Image compression-hiding algorithm based on compressive sensing and integer wavelet transformation

Abstract

In this paper, a three-dimensional chaotic system is proposed. Based on this chaotic system and two-dimensional compressive sensing, an asymmetric visually meaningful image compression-hiding algorithm is presented. Firstly, in the keystream generation stage, a novel parameter transformation model is constructed to pick up the feature information from the plain image as the plaintext key. Then, Rivest-Shamir-Adleman algorithm is employed to encrypt the plaintext key into the ciphertext key seen as public key. Before generating the initial values for the chaotic system, a new initial value getting model is designed to transform both the plaintext and the ciphertext keys.
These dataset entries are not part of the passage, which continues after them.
DFT results

B1 silicon carbide / PBEsol / density of states within about 0.2 eV of the Fermi energy 0.138 states/eV per atom / energy difference ΔE with respect to the R3m phase 654.7 meV/atom
BiCuAg2 in Pmm2, #25 / PBEsol / density of states within about 0.2 eV of the Fermi energy 0.385 states/eV per atom
Sn2MgPb2Te5 in P4mm, #99 / r2SCAN (remark: doubtful) / density of states within about 0.2 eV of the Fermi energy 0.241 states/eV per atom
Nb3Ta2P5 in C2/m, #12 / PBEsol / density of states within about 0.2 eV of the Fermi energy 0.616 states/eV per atom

DFT results

When the (101̄0) surface of rhombohedral Mn1 Nb1 [No. 166] (4.3 Å thin film) is calculated with DFT (PBE) (remark: doubtful), the surface energy is 2.14 J/m2.

When orthorhombic Mo1 S8 V1 W2 [No. 25] is calculated with DFT-LDA, the density of states within about 0.4 eV of the Fermi level is 0.233 states/eV per atom.

When P substituting for S in CdHgSTe [R3m] (1 in 7) is calculated with DFT-LDA (remark: doubtful: it includes the strain energy of another functional's geometry), the substitution energy is 1.21 eV.

When a sheet of HgPSe3 [C2/c] (2 layers) is calculated with PBE+D3(BJ), the ionization energy is 5.68 eV.

When the (001) surface of monoclinic Na1 Sb1 [No. 14] (11.2 Å thin film) is calculated with DFT (PBEsol), the electron affinity is 2.46 eV.

We ran PET-OMat-S+D3(BJ) (machine-learned potential) on a neutral missing Se atom (site 3 of 3) in monoclinic Bi1 Sb3 Se3 Te3 [No. 8] (supercell size: 30 atoms, reference: pure elements) and found that its formation energy is 2.00 eV.

We ran LAK on a neutral O vacancy (next to 1 Ge, 1 Si and 1 Sn) in Si2SnGeO8 [Cmm2] (24-atom cell, from the pure elements) (remark: doubtful: it includes the strain energy of another functional's geometry) and found that its formation energy is 5.02 eV.

When a sheet of rhombohedral As1 Cd2 P1 Se6 [No. 146] (layer count 2) is calculated with DFT-LDA (remark: doubtful), the electron affinity is 5.29 eV.

When a B dopant on a C site (site 5 of 5) in monoclinic C5 Ge3 Si5 Sn3 [No. 6] (20% B doping) is calculated with r2SCAN meta-GGA, the lattice constant a is 6.310 Å, the lattice constant b is 3.433 Å, the lattice constant c is 12.10 Å, the mean distance from the doped site to its nearest neighbour is 1.918 Å and the change in volume per atom is 1.319 %.

When CaFe2P2 [I4/mmm] is calculated with DFT (PBE), the formation energy is -0.86 eV/atom.

We ran rev-vdW-DF2 on a Bi dopant on a Te site (site 1 of 3) in trigonal Mo2 Se1 Te3 [No. 156] (substitution level 1/12) and found that its lattice constant a is 3.470 Å, its lattice constant c is 13.80 Å, its mean distance from the doped site to its 3 nearest neighbours is 2.874 Å and its change in volume per atom is -0.203 %.

We ran DFT (PBEsol) on a neutral missing Mg atom (site 4 of 7) in orthorhombic Ga1 Mg14 Mo1 [No. 38] (supercell size: 32 atoms) and found that its mean outward shift of the defect site's first shell of neighbours is -0.019 Å and its largest shift of a host atom is 0.134 Å.

We ran PBE+D3(BJ) on a sheet of monoclinic Lu1 Nb1 Se6 [No. 6] (layer number N = 1) (remark: doubtful) and found that its cleavage energy is 0.48 J/m2.

We ran DFT (PBE) on a sheet of Ga1 Sb3 Se2 Te4 (remark: doubtful) and found that its electron affinity is 4.73 eV.

We ran DFT (PBE) on the (010) surface of monoclinic Al1 In2 N4 Sc1 [No. 8] (6.9 Å thin film) and found that its calculated smallest direct gap is 1.244 eV.

When a sheet of monoclinic Nb1 S2 Se2 W1 [No. 8] (layer count 2) is calculated with r2SCAN meta-GGA, the density of states within about 0.2 eV of the Fermi level is 0.477 states/eV per atom.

First-principles data

crystal; space group; method; remark; result
Rb2AgNbSe4; Fddd; r2SCAN+rVV10; -; "elastic tensor component C44 4.3 GPa; elastic tensor component C55 6.2 GPa; elastic tensor component C66 12.1 GPa"
Sc3Pd4In; R-3m; r²SCAN; -; "elastic tensor component C11 187 GPa; elastic tensor component C12 97.9 GPa; elastic tensor component C13 90.2 GPa; elastic tensor component C33 187 GPa; elastic tensor component C44 35.4 GPa; elastic tensor component C14 -10.3 GPa"
PdAu2In3; Cmmm; r²SCAN; elastically unstable; "elastic tensor component C44 -6.0 GPa; elastic tensor component C55 58.5 GPa; elastic tensor component C66 24.9 GPa"
AgNb2Se4; P3m1; r2SCAN+rVV10; -; "elastic tensor component C11 131 GPa; elastic tensor component C12 30.4 GPa; elastic tensor component C13 26.6 GPa; elastic tensor component C33 91.1 GPa; elastic tensor component C44 10.7 GPa; elastic tensor component C14 -0.6 GPa"
CrSnSe3; P21/m; r2SCAN+rVV10; -; "elastic tensor component C44 8.5 GPa; elastic tensor component C55 13.3 GPa; elastic tensor component C66 37.2 GPa; elastic tensor component C15 -0.7 GPa; elastic tensor component C25 -0.1 GPa; elastic tensor component C35 0.6 GPa"
Y6CAs2; P21/c; r²SCAN; -; elastic tensor component C46 -0.4 GPa
MgNiP2O7; C2; r2SCAN+U; -; "elastic tensor component C11 248 GPa; elastic tensor component C12 64.5 GPa; elastic tensor component C13 95.5 GPa; elastic tensor component C22 230 GPa; elastic tensor component C23 124 GPa; elastic tensor component C33 237 GPa"
Cu3NbTe2S2; Cmm2; r²SCAN; -; "elastic tensor component C11 98.0 GPa; elastic tensor component C12 23.1 GPa; elastic tensor component C13 19.7 GPa; elastic tensor component C22 69.1 GPa; elastic tensor component C23 15.9 GPa; elastic tensor component C33 77.9 GPa"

Calculated properties

With PET-MAD-S 1.6 (machine-learned potential), we obtain for Ba2AuCuAs2 (P-6m2) an elastic modulus C44 of 28.77 GPa, a polycrystalline Poisson's ratio ν (Hill average) of 0.264, a polycrystalline P-wave velocity of 3.636 km s⁻¹, a polycrystalline transverse sound velocity of 2.060 km s⁻¹ and a Debye temperature from elastic constants of 229.0 K.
Formula & Symmetry & System & Theory & Result \\
\hline
Y$_2$ZrAl$_6$ intermetallic & P6/mmm & - & HISS & average DOS within approximately ±0.2 eV of the Fermi level 0.256 states/eV per atom \\
barium manganese gallium germanide BaMnGa$_2$Ge & P4/mmm & biaxially strained by -1.2% in the (100) plane & AM05 & average DOS within approximately ±0.2 eV of the Fermi level 0.392 states/eV per atom; strain energy 4.331 meV/atom; ⟨σ$_∥$⟩ (tension positive) -2.929 GPa \\
Nb2Os & P-3m1 & - & SCAN+rVV10 & average DOS within approximately ±0.2 eV of the Fermi level 0.372 states/eV per atom \\
TiCoAl intermetallic & I4mm & -1% [001] uniaxial strain & DFT (r2SCAN) & average DOS within approximately ±0.2 eV of the Fermi level 0.932 states/eV per atom; mean Fermi velocity ⟨v$_F$⟩ 2.186 10⁵ m/s; directionally averaged bare plasma frequency 3.363 eV; basal-plane Drude plasma energy ħω_p 3.262 eV; Drude plasma frequency for light polarized along c 3.556 eV; bulk resistivity × MFP, directional mean 12.90 10⁻¹⁶ Ω m² \\
ScZrRuCo intermetallic & F-43m & - & DFT (PBEsol) & average DOS within approximately ±0.2 eV of the Fermi level 0.504 states/eV per atom; mean Fermi velocity ⟨v$_F$⟩ 3.524 10⁵ m/s \\
La$_2$Rh$_2$Ag intermetallic & P2/m & biaxially strained by +1.2% in the (001) plane & r²SCAN+SOC & average DOS within approximately ±0.2 eV of the Fermi level 0.552 states/eV per atom \\
Y$_4$Ru$_3$In intermetallic & P4/mmm & - & DFT (PBEsol) & average DOS within approximately ±0.2 eV of the Fermi level 0.582 states/eV per atom; polycrystalline shear modulus in the Voigt-Reuss-Hill approximation 41.33 GPa; E$_{Hill}$ 109.8 GPa; elastic constant C$_{11}$ 161.5 GPa; elastic constant C$_{12}$ 82.70 GPa; elastic constant C$_{13}$ 82.09 GPa \\
Rh2Ni4In2BC & I4/mmm & - & optB86b-vdW & average DOS within approximately ±0.2 eV of the Fermi level 0.694 states/eV per atom \\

[DFT-PBEsol] rock-salt SiC (remark: doubtful: it includes the strain energy of another functional's geometry): formation energy per atom = 0.39 eV/atom; vs measured: SiC (phase not stated): formation enthalpy = -65.3 kJ/mol (298 K)
[PBEsol+D3(BJ)] rhombohedral NaLiBi2O6 [R3, no. 146]: formation energy per atom = -1.29 eV/atom
[DFT (LDA)] trigonal Zn5HgS3Te3 [P3m1, no. 156]: formation energy per atom = -0.41 eV/atom
[DFT-r2SCAN] rhombohedral GeSi9 [R3m, no. 160] (remark: doubtful: it includes the strain energy of another functional's geometry): formation energy per atom = 0.01 eV/atom
[DFT-PBEsol] rhombohedral Ga4AlN5 [R3m, no. 160]: formation energy per atom = -0.79 eV/atom
[DFT-PBE] monoclinic TaMoO4 [P2_1/c, no. 14] (remark: doubtful: it includes the strain energy of another functional's geometry): formation energy per atom = -2.23 eV/atom
[PBE+U] monoclinic BaCrFeO4 [Cm, no. 8]: formation energy per atom = -2.24 eV/atom
[SevenNet-0 (machine-learned potential)] rhombohedral SnGeC8 [R3m, no. 160]: formation energy per atom = 1.02 eV/atom
[rev-vdW-DF2] orthorhombic Al3P5N8 [Pmm2, no. 25]: formation energy per atom = 0.02 eV/atom
[revPBE+SOC] trigonal Ge11Si [P3m1, no. 156] (remark: doubtful: it includes the strain energy of another functional's geometry): formation energy per atom = 0.03 eV/atom
[DFT-PBEsol] hexagonal MgHfSi [P6_3/mmc, no. 194]: formation energy per atom = -0.20 eV/atom
[DFT-PBE] hexagonal Dy2Sm3Mn3C [P6_3/mcm, no. 193]: formation energy per atom = 0.20 eV/atom
[DFT-PBEsol] tetragonal Sr2TiRuO6 [I4/m, no. 87] (remark: doubtful: it includes the strain energy of another functional's geometry): formation energy per atom = -2.62 eV/atom
[DFT-PBE] La2RuMnO6 [Fm-3m] (remark: doubtful: it includes the strain energy of another functional's geometry): formation energy per atom = -2.20 eV/atom
[DFT-PBEsol] orthorhombic BaCaAl8 [Cmmm, no. 65]: formation energy per atom = -0.23 eV/atom
[SevenNet-0 (machine-learned potential)] cubic KBi2 [Fd-3m, no. 227]: formation energy per atom = -0.32 eV/atom
[SCAN] HfWSn2O8 [Pmmm] (remark: doubtful: it includes the strain energy of another functional's geometry): formation energy per atom = -2.32 eV/atom
[DFT (LDA)] monoclinic Mg2ZnS2Se [Cm, no. 8]: formation energy per atom = -1.20 eV/atom
[DFT-r2SCAN] orthorhombic TiZrO4 [Cmmm, no. 65] (remark: doubtful: it includes the strain energy of another functional's geometry): formation energy per atom = -3.51 eV/atom; vs measured: TiZrO4 (Pbcn): formation enthalpy = -2024.1 kJ/mol, or -3.4964 eV/atom (298 K)
[DFT-PBE] fluorite TiO2: formation energy per atom = -2.76 eV/atom; vs measured: TiO2 (tetragonal (γ)): formation enthalpy = -944 kJ/mol (298 K)
[revPBE] tetragonal Sr2TiPbO6 [P4/mmm, no. 123]: formation energy per atom = -2.26 eV/atom
[DFT-PBEsol] rhombohedral Sn2ZrNbO6 [R3m, no. 160]: formation energy per atom = -2.22 eV/atom
[LDA+SOC] orthorhombic Pb3Sn3STe5 [Pmmm, no. 47] (remark: doubtful: it includes the strain energy of another functional's geometry): formation energy per atom = -0.28 eV/atom
[SevenNet-l3i5 (machine-learned potential)] tetragonal Ba2ZrSnO6 [P4/mmm, no. 123]: formation energy per atom = -2.73 eV/atom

DFT results

When SrAu2Al2 in P4/nmm is calculated with HSE12s, the calculated band-gap energy is 0.00 eV.
When AuHSe in No. 2 is calculated with HSE06+D3(BJ), the DOS near EF (about ±0.2 eV) is 0.352 states/eV per atom.
We ran DFT-r2SCAN on Lu₆Se₅ in No. 12 and found that its lowest q = 0 optical phonon frequency ν_opt (minus sign if imaginary) is 34.04 1/cm.
We ran HISS on HfRhPb in Pnma (on the lattice of HfRhGe) and found that its DOS near EF (about ±0.4 eV) is 0.344 states/eV per atom.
Calculated properties

BaBe2Si2O7 (Pmn21) | r²SCAN+rVV10 | magnetic moment 0.0 Bohr magnetons per atom
Sr2FeIrO6 (P-1) | r2SCAN | magnetic moment 0.7 Bohr magnetons per atom
Ag2CuAsSe4 (I-42m) | r2SCAN | magnetic moment 0.0 Bohr magnetons per atom
Ni16Mn6As7 (Fm-3m) | r2SCAN (remark: the magnetic order is undecided) | magnetic moment 0.9 Bohr magnetons per atom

{"compound": "γ-indium sesquiselenide", "space_group": "P6₁", "system": "(0001) surface", "method": "DFT (r2SCAN)", "remark": "may be polar", "specific surface energy [J/m^2]": 0.34}
{"compound": "Pr₂Rh₂Cu", "space_group": "C2/c", "system": "(010) surface", "method": "DFT (r2SCAN)", "specific surface energy [J/m^2]": 1.20}
{"compound": "Sc2AgHg", "space_group": "Fm-3m", "method": "r2SCAN+rVV10, with independent particles", "extinction coefficient k of the film at 365 nm": 1.67, "refractive index n of the film at 365 nm": 2.48}
{"compound": "Fe₁₂SiB₅", "space_group": "Immm", "method": "DFT (r2SCAN)", "total magnetic moment per atom [μ_B/atom]": 1.51}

{"formula": "NbTa2CN2", "sg": "P-6m2, no. 187", "xc": "PET-OMat-S (machine-learned potential)", "volume [Å³ per atom]": 11.2}
{"formula": "wurtzite carborundum", "xc": "r²SCAN+D4", "volume [Å³ per atom]": 10.3, "expt.": "volume = 10.34 Å³/atom (diffraction)"}
{"formula": "Ba2NH", "sg": "R-3m", "xc": "PET-OMat-S (machine-learned potential)", "volume [Å³ per atom]": 24.7, "expt.": "volume = 23.97 Å³/atom (293 K, diffraction)"}
{"formula": "ordered Cd0.75Hg0.25S", "sg": "P-43m, no. 215", "xc": "DFT-LDA", "volume [Å³ per atom]": 24.1}
{"formula": "normal spinel magnesium aluminium oxide", "xc": "rigid-ion Morse (force field)", "volume [Å³ per atom]": 9.4, "expt.": "volume = 9.45 Å³/atom (diffraction)"}
{"formula": "CuAl2 (copper dialuminide)", "sg": "P-3m1, no. 164", "xc": "RPBE", "volume [Å³ per atom]": 14.9, "expt.": "CuAl2 (I4/mcm): volume = 14.96 Å³/atom (diffraction)"}
{"formula": "WVSi4", "sg": "P4/mmm, no. 123", "xc": "DFT (PBE)", "volume [Å³ per atom]": 13.3}
{"formula": "delafossite CuInO2", "sg": "R-3m", "case": "at 6 GPa", "xc": "PET-OMAD-S (machine-learned potential)", "volume [Å³ per atom]": 13.1, "expt.": "CuInO2 (R-3m) at ambient pressure: volume = 13.60 Å³/atom (diffraction)"}
{"formula": "β-elemental tin", "sg": "I41/amd, no. 141", "case": "under 3 GPa pressure", "xc": "r2SCAN meta-GGA", "volume [Å³ per atom]": 26.3, "expt.": "Sn (I41/amd) at ambient pressure: volume = 27.05 Å³/atom (diffraction)"}
{"formula": "zinc-blende gallium monoarsenide", "sg": "F-43m, no. 216", "case": "-1.2% strain applied along the [110] axis", "xc": "DFT (PBEsol)", "volume [Å³ per atom]": 22.6, "expt.": "unstrained GaAs (F-43m): volume = 22.59 Å³/atom (diffraction)"}
{"formula": "B2 cobalt monoaluminide", "sg": "Pm-3m, no. 221", "case": "(111) plane strained biaxially by +1.5%", "xc": "r2SCAN meta-GGA", "volume [Å³ per atom]": 11.5}
{"formula": "KTaO3", "sg": "Pm-3m", "case": "-1.2% biaxial strain in the (001) plane", "xc": "DFT (PBE)", "volume [Å³ per atom]": 12.8, "expt.": "unstrained KTaO3 (Pm-3m): volume = 12.69 Å³/atom (298 K, diffraction)"}
{"formula": "TiSiC2", "sg": "R3m, no. 160", "case": "(0001) plane strained biaxially by +1%", "xc": "WC", "volume [Å³ per atom]": 11.8}
{"formula": "fluorite cadmium difluoride", "sg": "Fm-3m, no. 225", "xc": "DFT (PBE)", "volume [Å³ per atom]": 13.8, "expt.": "volume = 13.03 Å³/atom (diffraction)"}
{"formula": "beta-sodium azide", "case": "under 6 GPa pressure", "xc": "r2SCAN meta-GGA", "volume [Å³ per atom]": 12.2}
{"formula": "GaBNP", "sg": "P3m1, no. 156", "case": "(0001) plane strained biaxially by +1.2%", "xc": "DFT (PBEsol)", "volume [Å³ per atom]": 12.0}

Computed values

1. otherwise H-covered 4H-SiC(000-1), reaction C2H5* → H* + C2H4(g) (β-hydride elimination; the group's β H atom goes to the C atom that bore the alkyl) at two neighbouring top atoms (C-C2H5 and C-H), 0.98 nm² cell: r2SCAN+rVV10 (remark: not checked against measurements) reaction energy to the separated products 0.91 eV, E_rxn, adsorbed final state, no desorption 0.74 eV, desorption energy of the gaseous product 0.16 eV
DFT results

tetragonal ordered PbZr0.5Ti0.5O3 in P4mm, no. 99, -2% uniaxial strain along [110]
functional: DFT (PBEsol)
mean ε_trans: 0.918 %

rhombohedral MoTiLi2O6 in R3, no. 146
functional: DFT (PBE)
V/N: 10.4 Å3/atom

Hf3Co3Ge2Si in P-62m
functional: DFT (PBE)
remark: doubtful
magnetic moment per atom: 0.08 μ_B/atom

rhombohedral ordered Sc0.6In0.2Al0.2N in R3m, no. 160
functional: r2SCAN+rVV10
V/N: 10.9 Å3/atom

Ta2CrN3 in P-62m
functional: DFT (PBE)
V/N: 10.8 Å3/atom

GdCoAl4 in Pmma
functional: PBE+U
magnetic moment per atom: 1.19 μ_B/atom

monoclinic GaIn2Se2S in Cm, no. 8, +2.4% biaxial strain in the (100) plane, other dimensions held
functional: PBE+D3(BJ)
average nearest-neighbor distance: 2.542 Å
distance from indium to the closest atom in its first coordination shell: 2.555 Å
longest In bond length in the first coordination shell: 2.780 Å

monoclinic Ni3Pd4Co3 in Cm, no. 8, -2.4% uniaxial strain along [100]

After solving the chaotic system, the keystream is produced which is then used in the image encryption process. Secondly, in the compression and encryption phase, a novel keystream pre-processing model is built to generate new sequences with a confusion performed on the plain image. Then, a newly constructed measurement matrix is designed to do two-dimensional compressive sensing on confusing the image to get measurements. Before obtaining the cipher image, a double diffusion operation is applied on these measurements. Thirdly, in the image hiding stage, the carrier image is performed by integer wavelet transformation to obtain coefficient matrices. Then, the cipher image is decomposed in decimal, getting the ones, tens and hundreds of pixels to form three bit matrices, of which are embedded into the three medium-high coefficient matrices of integer wavelet transformation, respectively. Finally, after performing inverse integer wavelet transformation, the carrier image containing secrets, i.e., visually meaningful encrypted image, is obtained. Experimental results also show that at a low compression ratio of 0.25, the normalized correlation coefficient between the original plain image and the recovered image is almost equal to one, while the peak signal-to-noise ratio between the carrier image containing secrets and its original carrier can reach as high as 42 dB. In addition, the proposed image compression-hiding algorithm performs good ability consideing the brute force attack and the cropping attack.